Keep chickens away from the following:
- Tomatoes (if they aren’t ripe)
- Rhubarb (the leaves)
- Bell Peppers
- And many more check out here
Environmental Benefits of Backyard Chickens
6. Chickens Eat Grass and Leaves
In 2019, 13.60 million tons of yard waste (grass clippings, leaf, and yard waste) made it to the landfill.
Most of this “waste” could have been fed as a chicken’s natural diet outside of the feed you buy at the local market.
7. Fewer Food Scraps To The Landfill
After reading that header, don’t just go and toss whatever food scraps you have to your chickens.
Chickens still need a balanced diet.
But, you CAN feed them food/table scraps in moderation as treats.
8. 28 of Garbage In Landfills in 2019 Could Have Fed Chickens
Like I said in the past two statistics, food and yard trimmings were a massive percentage of the waste in a landfill.
28.1% of the “waste” in a landfill were yard trimmings and food scraps.
Both of these would have been better off being fed to chickens instead of putting more carbon emissions into the air.
9. Fewer eggs from the grocery store = less cardboard, styrofoam, and plastic usage
On average, chickens eat 263 eggs per year.
To be honest, I eat closer to 400 or more eggs per year.
Anyway, the majority of Americans buy their eggs from the grocery store.
And most companies that send their eggs to the store for purchase use cardboard, plastic, or styrofoam.
All of these will end up in a landfill only to be combusted, which adds more carbon emissions into the air.
Having chickens on your property and getting yourself a fancy skelter or reusable carton reduces your carbon footprint significantly!

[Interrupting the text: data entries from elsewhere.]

Si 6.411 8.926 9.987
O 7.659 0.803 10.114
O 2.777 5.091 10.131
O 5.31 4.324 10.251
O 9.763 10.951 10.285
O 2.502 1.468 10.56
Si 7.89 6.402 10.631
O 9.504 6.696 10.59
O 5.077 1.065 10.666
O 0.147 8.301 10.66
O 0.381 4.428 10.924
O 7.155 7.81 10.863
O 5.237 9.589 10.852
Si 1.176 9.507 10.976

A cell of the film with one added CO2 (1 C, 82 O and 40 Si atoms), relaxed in r2SCAN+rVV10:
123
Lattice="11.6422 0.1301 0.0149 0.13 11.452 -0.1312 0.0149 -0.1336 11.8548" pbc="T T T"
O 8.4 1.81 -0.004
Si 2.763 4.278 -0.009
Si 9.244 6.006 0.134
O 0.336 7.15 0.226
Si 2.803 1.458 0.287
Si 11.321 3.611 0.278
O 7.673 5.685 0.333
O 10.287 11.377 0.463
O 4.066 0.495 0.574
O 3.154 5.693 0.69
Si 5.692 11.43 0.736
O 3.216 2.946 0.821
Si 6.733 4.513 0.976
Si 3.616 7.231 0.959
O 1.517 0.917 1.092
O 5.228 7.378 1.088
Si 6.347 8.533 1.314
Si 7.845 1.887 1.512
O 9.73 6.767 1.488
O 5.655 10.006 1.544
O 6.447 1.079 1.656
Si 11.316 7.046 1.715
O 7.689 3.46 1.759
O 11.225 3.299 1.87
Si 10.093 11.476 2.059
O 5.737 4.878 2.217
O 0.343 5.603 2.344
O 2.979 7.796 2.342
O 2.286 10.314 2.375
Si 1.328 0.229 2.525
O 9.001 1.307 2.482
O 7.225 8.084 2.596
O 11.553 11.522 2.718
O 11.511 8.209 2.799
O 9.368 10.22 2.763
Si 11.409 4.402 3.057
Si 2.782 9.091 3.3
O 1.828 1.256 3.674
Si 5.9 4.379 3.768
O 10.015 4.639 3.83
O 5.79 2.773 4.037
O 0.975 3.779 3.988
O 4.142 9.59 4.022
Si 7.631 7.938 4.16
O 7.361 4.776 4.312
O 8.832 6.875 4.421
Si 0.161 8.253 4.38
Si 9.381 10.183 4.398
O 1.684 8.797 4.456
O 11.009 2.069 4.573
Si 0.952 2.285 4.572
O 4.693 5.071 4.579
Si 8.834 5.274 4.722
O 8.069 9.357 4.795
O 5.413 0.296 4.882
O 10.72 9.449 4.932
O 9.139 0.233 5.112
O 6.399 7.494 5.081
Si 4.533 10.575 5.245
Si 5.457 1.86 5.327
O 11.724 7.029 5.296
O 2.274 5.513 5.579
Si 10.223 1.262 5.718
Si 3.839 5.73 5.761
O 4 7.35 5.8
O 4.027 2.287 5.948
O 3.222 11.305 5.877
O 1.524 2.184 6.061
Si 5.409 8.009 6.242
O 9.046 4.872 6.288
O 5.273 9.617 6.342
Si 1.052 6.194 6.383
O 11.377 0.417 6.46
Si 2.837 1.377 6.545
O 6.455 2.072 6.569
O 9.525 2.303 6.714
O 0.36 4.966 7.161
O 4.347 5.199 7.221
Si 9.145 3.707 7.426
O 1.553 7.25 7.507
O 9.823 7.698 7.604
O 0.627 9.648 7.621
O 5.826 7.327 7.661
Si 11.39 11.107 7.737
O 9.794 10.691 7.788
O 2.728 1.3 8.139
C 8.973 7.069 8.105
Si 6.775 2.16 8.153
O 7.795 3.41 8.253
Si 4.998 6.12 8.396
O 7.409 0.714 8.517
Si 1.279 8.491 8.504
O 10.188 4.082 8.595
Si 0.102 4.377 8.644
O 8.14 6.423 8.6
Si 8.625 11.069 8.853
O 0.316 0.5 8.974
O 0.994 3.085 9.008
Si 1.538 1.565 9.207
O 5.566 2.532 9.195
O 2.653 9.05 9.179
O 3.889 6.814 9.344
O 5.806 5.14 9.385
O 7.805 9.747 9.376
O 0.234 8.116 9.697
O 0.317 5.543 9.751
Si 3.778 8.268 10.042
O 5.228 9.001 10.009
O 9.479 0.275 10.057
Si 5.232 3.824 10.143
O 3.629 4.017 10.439
Si 6.674 9.536 10.53
O 2.3 1.364 10.616
Si 11.407 6.971 10.571
O 9.778 6.827 10.755
O 6.436 11.011 11.168
O 10.996 2.104 11.329
Si 9.811 0.995 11.414
O 5.953 3.702 11.598
O 3.227 8.047 11.553
O 1.156 3.949 11.726
O 10.14 4.518 11.798
O 7.188 8.56 11.753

10. Egg Transport Hurts The Environment
Now, I am not the biggest fan of electric cars.
But, as you can tell, I think having chickens on your homestead is fantastic for the environment.
Think about how many thousands of trucks travel across the state every day and week to get your eggs to your local market.
On top of that, think about how many miles each truck has to travel?!
Well, I have the answer for you.
And it’s a lot.
The average egg travels 317 miles before it makes its way to your plate.
Keeping chickens obviously reduce this number for you to zero.
And if you can buy from a friend or local chicken owner, that works too!
11. Chicken Fat as Jet Fuel
I don’t know how I feel about this since I travel occasionally.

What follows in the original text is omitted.